Re: Don't Aggregrate Me

2005-08-25 Thread Walter Underwood

--On August 25, 2005 3:43:03 PM -0400 Karl Dubost [EMAIL PROTECTED] wrote:
 Le 05-08-25 à 12:51, Walter Underwood a écrit :
 /robots.txt is one approach. Wouldn't hurt to have a recommendation
 for whether Atom clients honor that.
 
 Not many honor it.

I'm not surprised. There seems to be a new generation of robots that
hasn't learned much from the first generation. The Robots mailing list
is silent these day. That is why we should make a recommendation about it.

wunder
--
Walter Underwood
Principal Software Architect, Verity



Re: Don't Aggregrate Me

2005-08-25 Thread Walter Underwood

I would call desktop clients clients not robots. The distinction is
how they add feeds to the polling list. Clients add them because of
human decisions. Robots discover them mechanically and add them.
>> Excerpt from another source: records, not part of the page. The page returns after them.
Cu2Fe3TiP6O24 [P1, triclinic] was studied in r²SCAN+U, where its theoretical band-gap energy equals 0.00 eV.
Sn3Te4 [R-3m, rhombohedral] was studied in HSE06, where its theoretical band-gap energy equals 0.00 eV.
Within HSE06, ReLiNaCl6 [P-31c, trigonal] is found to have a theoretical band-gap energy of 3.04 eV.
Within HSE06, RbSrRhO3 [C2/m] is found to have a theoretical band-gap energy of 0.00 eV.
GaNb2F11 [Ibam] was studied in HSE06, where its theoretical band-gap energy equals 3.75 eV.
CuGeSiP3 [Cm, monoclinic] was studied in HSE06, where its theoretical band-gap energy equals 0.38 eV.
MgZn3O4 [Cm] was studied in HSE06, where its theoretical band-gap energy equals 3.08 eV. In the lab, MgZn3O4 (alloy, P63mc) shows a band gap of 3.83 eV (film, optical absorption).
Within HSE06, C5H6AgNO3 [P21/c, monoclinic] is found to have a theoretical band-gap energy of 4.86 eV.
Within HSE06, C7H9NO2 [P-1, triclinic] is found to have a theoretical band-gap energy of 4.77 eV.
Within r²SCAN+rVV10, Bi2InNa3 [P21/c, monoclinic] is found to have a theoretical band-gap energy of 0.00 eV.
Within HSE06, W3SnCs2O12 [C2, monoclinic] is found to have a theoretical band-gap energy of 4.41 eV.
Within r²SCAN, CdPd2Sm2 [P4/mbm, tetragonal] (remark: 4f levels left out) is found to have a theoretical band-gap energy of 0.00 eV.
Sn2Rh2Ba [P4/nmm, tetragonal] was studied in HSE06, where its theoretical band-gap energy equals 0.00 eV.
Within HSE06, K2SeCl8 [C2/m] is found to have a theoretical band-gap energy of 2.80 eV.
RhNaK2F6 [Fm-3m, cubic] was studied in HSE06, where its theoretical band-gap energy equals 4.54 eV.
Ca2NCl [R-3m, rhombohedral] was studied in HSE06, where its theoretical band-gap energy equals 3.51 eV.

So, clients should act like browsers, and ignore robots.txt.

Robots.txt is not very widely deployed (around 5% of sites), but it 
does work OK for general web content.

wunder

--On August 25, 2005 10:25:08 PM +0200 Henry Story [EMAIL PROTECTED] wrote:

 
 Mhh. I have not looked into this. But is not every desktop aggregator  a 
 robot?
 
 Henry
 
 On 25 Aug 2005, at 22:18, James M Snell wrote:
 At the very least, aggregators should respect robots.txt.  Doing so  
 would allow publishers to restrict who is allowed to pull their feed.
 
 - James
 
 
 



--
Walter Underwood
Principal Software Architect, Verity



Re: If you want Fat Pings just use Atom!

2005-08-23 Thread Walter Underwood

--On August 23, 2005 9:40:44 AM +0300 Henri Sivonen [EMAIL PROTECTED] wrote:

 There's nothing in the XML spec requiring the app to throw away the data
 structures it has already built when the parser reports the error.

There is also nothing requiring it. It is optional. The only 
reqired behavior is to report the error and stop creating parsed
information. Otherwise, results are undefined according to the spec.

The spec does require that normal processing stop at the error.
The parser can make data past the error available, but it must not
continue to pass character data and information about the document's
logical structure to the application in the normal way.

This still feels like a hack to me. An unterminated document is 
not well-formed, and is not XML or Atom. Doing this should require
another RFC that says, we didn't really mean that it had to be XML.

wunder
--
Walter Underwood
Principal Software Architect, Verity



Re: If you want Fat Pings just use Atom!

2005-08-22 Thread Walter Underwood

--On August 22, 2005 12:36:17 AM -0400 Sam Ruby [EMAIL PROTECTED] wrote:

 With a HTTP client library and SAX, the absolute simplest solution is
 what Bob is describing: a single document that never completes.

Except that an endless document can't be legal XML, because XML requires
the root element to balance. An endless document never closes it. So, the
endless document cannot be legal Atom. Worse, there is no chance for error
recovery. One error, and the rest of the stream might not be parsable.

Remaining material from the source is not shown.